Spotify to find artists
Plex/VLC/winamp to continue listening after discovering them.
I normally stream music, then download it onto my own devices if I like it - then I can experience the benefits of both.
I've got a local library that I stream with using Subsonic/Airsonic-compatible APIs.
Give ViMusic (for Android) a try. It's free in F-Droid. It's like Spotify but uses Youtube Music for the backend.
I have a Spotify account and never use it anymore. ViMusic is great.
Support your favourite artists by buying their merchandise and going to shows.
Local library for me for sure!
I discover new music through friends, Shazam, and browsing Youtube Music.
With ~6k songs I don't get bored that fast.
I have tens of thousands of songs in my home computer but I prefer to just use Spotify when I am outside.
Local copy for life. Streaming is just renting by a nicer name. I don't want to pay for the rest of my life to access the same content. I'll buy CDs and I'll buy DRM-free FLAC files if available, but otherwise I'm pirating the FLAC copy or, if worst comes to worst, ripping the audio from YouTube (too many new artists/YT artists don't offer lossless downloads). I'm not paying for something I don't get to keep.

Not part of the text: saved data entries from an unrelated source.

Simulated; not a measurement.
{"formula": "Ba3SiS5", "space_group": "Pnma", "property": "refractive index and optical absorption", "method": {"name": "r²SCAN+rVV10 by independent particles, moved to HSE06's gap, without excitons, local fields, phonons or spin–orbit coupling", "program": "dft", "known_error": "In our tests on 54 crystals with direct gaps over 1.2 eV, it missed the refractive index measured below the gap by 3% on average, while Abbe numbers were about a quarter too high, and absorption near the edge was often only half the measured."}, "notes": ["The onsets share the error of HSE06's gap. In our tests on 150 semiconductors to which it gave 1 to 4 eV, HSE06 missed the measured gap by 0.3 eV on average, and was up to about 1 eV too narrow in ionic ones.", "The remaining notes are on the crystal's structure and ground state.", "The gap in r²SCAN+rVV10 is typically 20 to 30% too narrow, by our tests."], "values": {"refractive_index_at_long_wavelengths": 2.2, "electronic_permittivity": 4.85, "refractive_index_at_589_nm": 2.29, "refractive_index_at_589_nm_by_polarisation": {"along a": 2.29, "along b": 2.3, "along c": 2.27}, "birefringence_at_long_wavelengths": 0.032, "birefringence_at_589_nm": 0.034, "abbe_number": 20, "onset_of_direct_absorption_at_1_per_μm_eV": 4.02, "onset_above_band_gap_eV": 0.2, "onset_of_direct_absorption_at_10_per_μm_eV": 4.34, "direct_absorption_at_589_nm_per_μm": 0, "efficiency_of_an_ideal_solar_cell_0.5_μm_thick_by_direct_absorption_percent": 0.1}, "structure": {"cell": {"a": 11.941, "b": 9.478, "c": 8.545}, "sites": [["Ba", "4c", 0.0225, 0.25, 0.1128], ["Ba", "8d", 0.1815, 0.0193, 0.5763], ["Si", "4c", 0.4024, 0.25, 0.8062], ["S", "4c", 0.2266, 0.25, 0.8497], ["S", "4c", 0.2664, 0.25, 0.3178], ["S", "4c", 0.4946, 0.25, 0.0161], ["S", "8d", 0.0554, 0.5644, 0.1851]], "relaxed_in": "r²SCAN+rVV10", "starting_structure": "a measured one from the Crystallography Open Database"}, "ground_state": {"method": "r²SCAN+rVV10", "program": "dft", "energy_above_hull_meV_per_atom": 0, "magnetic_order": "none"}, "notes_on_the_results": {"notes": ["Every transition is moved up by 0.60 eV, which makes the least direct gap 3.82 eV, as in HSE06. That is also its band gap.", "The transition across r²SCAN+rVV10's least direct gap, at Γ, is weak: its Kane energy 2|p|²/m is 0.21 eV, as a mean over polarisations (0.06 along a, 0.00 along b and 0.59 along c). That is summed over the 2 transitions within about 0.03 eV of the lowest. The first transition at that point whose mean Kane energy is 1 eV or more lies 0.31 eV higher.", "Some polarisation reaches 1 per μm at 3.94 eV, and at 4.07 eV all of them do, a spread of 0.13 eV. By axis, it is first reached at 4.03 eV along a, 4.07 eV along b and 3.94 eV along c.", "Up to 11 eV, the mean ε₂, smoothed, has a peak of 7.7 at 6.7 eV."]}, "run_times": {"this_property": ["HSE06 single point (36 atoms, 8 k-points): 20 s on 32 vCPUs (AMD EPYC).", "r²SCAN+rVV10 single point with independent-particle optics, 2 runs (36 atoms, 24 k-points): 36 s (1 k-point for the optics, 134 empty bands) and 17 min (233 empty bands) on 16 vCPUs (AMD EPYC).", "Together these used 4.7 vCPU-hours."]}}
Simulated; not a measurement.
{"formula": "In3Ga", "space_group": "Imm2", "property": "plasma frequency and Fermi velocity", "method": {"name": "r²SCAN", "program": "The DFT code and BoltzTraP2 26.3.1", "known_error": "In our tests on 28 metals, its plasma frequencies missed the measured ones by 13% in the median and were mostly too high, most of all in the magnets Fe and FeSn, at 1.7 and 2.6 times the measured."}, "notes": ["BoltzTraP2 interpolated the bands from 2349 irreducible k-points. The sums over the Fermi surface are at 300 K, without spin–orbit coupling. The plasma frequency is Drude's, unscreened. All electrons are taken to have one mean free path λ, which isn't calculated. Correlations that make electrons heavier are left out."], "caution": "The crystal's structure or ground state is in some doubt; see the notes after the results.", "structure": {"cell": {"a": 3.385, "b": 10.252, "c": 5.684}, "sites": [["In", "2a", 0, 0, 0], ["In", "4d", 0, 0.2222, 0.3934], ["Ga", "2b", 0, 0.5, 0.0676]], "relaxed_in": "r²SCAN", "starting_structure": "a calculated one from the Alexandria database"}, "values": {"plasma_frequency_eV": 9.24, "rms_fermi_velocity_1e5_m_per_s": 13.6, "resistivity_times_mean_free_path_1e-16_ohm_m2": 8.07, "lowest_plasma_frequency_eV": 8.7, "highest_plasma_frequency_eV": 9.98, "resistivity_times_mean_free_path_along_best_axis_1e-16_ohm_m2": 7.03, "resistivity_times_mean_free_path_along_worst_axis_1e-16_ohm_m2": 9.09}, "ground_state": {"method": "r²SCAN", "program": "dft", "energy_above_hull_meV_per_atom": 72, "magnetic_order": "none"}, "notes_on_the_results": {"notes": ["The plasma frequency is 9.98 eV along b, 8.97 along a and 8.70 along c, with a root mean square of 9.24. On their own k-mesh, these sums have 0.44 states per eV and atom at the Fermi level.", "The resistivity times λ is 7.03 × 10⁻¹⁶ Ω m² along b, 8.36 along a and 9.09 along c, with a harmonic mean of 8.07.", "The remaining notes are on the crystal's structure and ground state.", "Started from a learned potential's guess instead, DFT relaxes the crystal into another form, with space group Immm and 25.15 Å³ per atom, which is 11 meV per atom lower.", "Another structure of this formula, one built by analogy with a form of TlIn₃, in space group P4/mmm, lies 11 meV per atom below the crystal."]}, "run_times": {"this_property": ["r²SCAN single point with band energies, 5 runs (4 atoms, 480 k-points): from 21 s (bands at 135 k-points) to 32 s (bands at 320 k-points) on 4 vCPUs (Intel Xeon), summing to 2.2 min.", "r²SCAN single point with band energies, 2 runs (4 atoms, 480 k-points): 6 s (bands at 903 k-points) and 49 s (bands at 2,349 k-points) on 16 vCPUs.", "BoltzTraP2, band interpolation and Boltzmann transport, 4 runs (4 atoms): from 9 s (6 bands, 372 irreducible k-points) to 30 s (5 bands, 2,349 irreducible k-points) on 4 vCPUs (AMD EPYC), summing to 59 s.", "Together these used 28 vCPU-minutes."]}}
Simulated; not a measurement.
{"formula": "YOS", "space_group": "Cmce", "property": "elastic stiffness", "method": {"name": "r²SCAN, from the stresses under strains of about 1% with the atoms relaxed, at 0 K", "program": "dft", "known_error": "In our tests of r²SCAN on semiconductors and insulators without moments, the bulk modulus was typically 6% from the measured one (167 crystals), and the shear modulus 4%, mostly too high (57)."}, "notes": ["The constants are the independent ones, in Voigt's notation, with x along a and y in the plane of a and b.", "The first three moduli are a polycrystal's, as Hill's means of Reuss's and Voigt's bounds, and they give the sound speeds and the Debye temperature. The hydrostatic bulk modulus is a single crystal's, in the limit of zero pressure. The minimum conductivity is Cahill's estimate of what vibrations alone would carry in the same solid fully disordered, at high temperature, and isn't the crystal's.", "An elastically stable crystal can still have unstable vibrations.", "The remaining notes are on the crystal's structure and ground state.", "The gap in r²SCAN is typically 20 to 30% too narrow, by our tests."], "values": {"bulk_modulus_GPa": 109, "shear_modulus_GPa": 54.0, "young_modulus_GPa": 139, "poisson_ratio": 0.29, "elastically_stable": true, "elastic_constants_GPa": {"C11": 174, "C12": 56.8, "C13": 56.4, "C22": 214, "C23": 81.7, "C33": 217, "C44": 92.1, "C55": 32.8, "C66": 32.3}, "density_g_per_cm3": 4.57, "hydrostatic_bulk_modulus_GPa": 108, "bulk_modulus_bounds_GPa": [108, 111], "shear_modulus_bounds_GPa": [49.1, 58.8], "universal_anisotropy_index": 1.0, "bulk_over_shear_modulus": 2.03, "young_moduli_along_x_y_z_GPa": [153, 176, 178], "linear_compressibilities_along_x_y_z_per_TPa": [4.05, 2.61, 2.57], "longitudinal_sound_speed_km_per_s": 6.3, "transverse_sound_speed_km_per_s": 3.44, "mean_sound_speed_km_per_s": 3.83, "debye_temperature_K": 447, "minimum_lattice_thermal_conductivity_W_per_m_K": 1.1}, "structure": {"cell": {"a": 12.416, "b": 5.668, "c": 5.659}, "sites": [["Y", "8d", 0.1644, 0, 0], ["O", "8e", 0.25, 0.2421, 0.25], ["S", "8f", 0, 0.1301, 0.6307]], "relaxed_in": "r²SCAN", "starting_structure": "a calculated one from the Alexandria database"}, "ground_state": {"method": "r²SCAN", "program": "dft", "energy_above_hull_meV_per_atom": 38, "magnetic_order": "none"}, "run_times": {"this_property": ["r²SCAN relaxation in a fixed cell for the elastic constants, 6 runs (12 atoms, 96 k-points): from 9 s (6 steps) to 13 s (5 steps) on 16 vCPUs, summing to 64 s."]}}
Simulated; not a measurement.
{"formula": "Ag3VO4", "space_group": "I-42m", "property": "elastic stiffness", "method": {"name": "r²SCAN, from the stresses under small strains with the atoms relaxed, at 0 K", "program": "dft", "known_error": "In our tests of r²SCAN on semiconductors and insulators without moments, the bulk modulus was typically 6% from the measured one (167 crystals), and the shear modulus 4%, mostly too high (57)."}, "notes": ["The remaining notes are on the crystal's structure and ground state.", "A real form can lie above another if it is made at high pressure or temperature. DFT can also misrank two forms, as r²SCAN puts rutile above anatase, and hcp Co above bcc.", "r²SCAN puts Cu's and Ag's filled d levels too high, so such a compound's gap is typically 0.8 to 1.5 eV too narrow, and can close."], "caution": "Some of these results are doubtful; see the notes after them.", "values": {"bulk_modulus_GPa": null, "shear_modulus_GPa": null, "young_modulus_GPa": null, "poisson_ratio": null, "elastically_stable": null, "elastic_constants_GPa": null, "density_g_per_cm3": 6.0}, "structure": {"cell": {"a": 4.975, "c": 9.804}, "sites": [["Ag", "2a", 0, 0, 0], ["Ag", "4d", 0, 0.5, 0.25], ["V", "2b", 0, 0, 0.5], ["O", "8i", 0.2003, 0.2003, 0.3988]], "relaxed_in": "r²SCAN", "starting_structure": "a measured one from the Crystallography Open Database"}, "ground_state": {"method": "r²SCAN", "program": "dft", "energy_above_hull_meV_per_atom": 37, "magnetic_order": "none"}, "notes_on_the_results": {"notes": ["A strain of about 1% moves atoms by up to 0.47 Å, too far for the stresses to be taken as linear in it, so there are no reliable elastic constants. The crystal is very soft along that motion, or unstable. Atoms of the site Ag1, counting that element's sites in the structure's order, move furthest, one of them roughly along c, under the strain ε₃ = +1%, ε₆ = −1.5% (x along a and y in the plane of a and b).", "A linear fit to the stresses all the same gives, in GPa, C₁₁ = 57.9, C₁₂ = 57.0, C₁₃ = 63.6, C₃₃ = 96.8, C₄₄ = −18.8, C₆₆ = −34.1 (atoms relaxed under strains of about 1%, x along a and y in the plane of a and b). By those the crystal would be mechanically unstable. These numbers may be far off, and don't count as results.", "The remaining notes are on the crystal's structure and ground state.", "The crystal lies 37 meV per atom above another structure of this formula, a measured one (COD 4001677) in space group C2/c."]}, "run_times": {"this_property": ["r²SCAN relaxation in a fixed cell for the elastic constants, 3 runs (8 atoms, 432 k-points, 8 steps): 19 to 35 s each on 16 vCPUs (AMD EPYC), summing to 75 s.", "r²SCAN relaxation in a fixed cell for the elastic constants (8 atoms, 432 k-points, 8 steps): 1.9 min on 4 vCPUs (Intel Xeon 6975P-C).", "Together these used 28 vCPU-minutes."]}}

This totally depends on YOU and how you consume music. I am an analog collector who has a small collection of cassette tapes and vinyl to play at home for gatherings. But then I have spotify for the car and for showering lol.
I have a smart TV with ReVanced so I don't get commercials/ads on YouTube and can play music there too.
Mixing and matching is the best option, mostly.
I like to have my personal favorite albums and non-streaming albums in my drive, but if i download something new, most of the time it will just stay there and i'll never listen to it.
Streaming is wayyy better for discovering music (and also not making your hard drive full). If for every album you want to listen to you need to download, it sometimes lets you out of great music because of simple lazyness lol
Streaming for discovery, private tracker to get it in FLAC.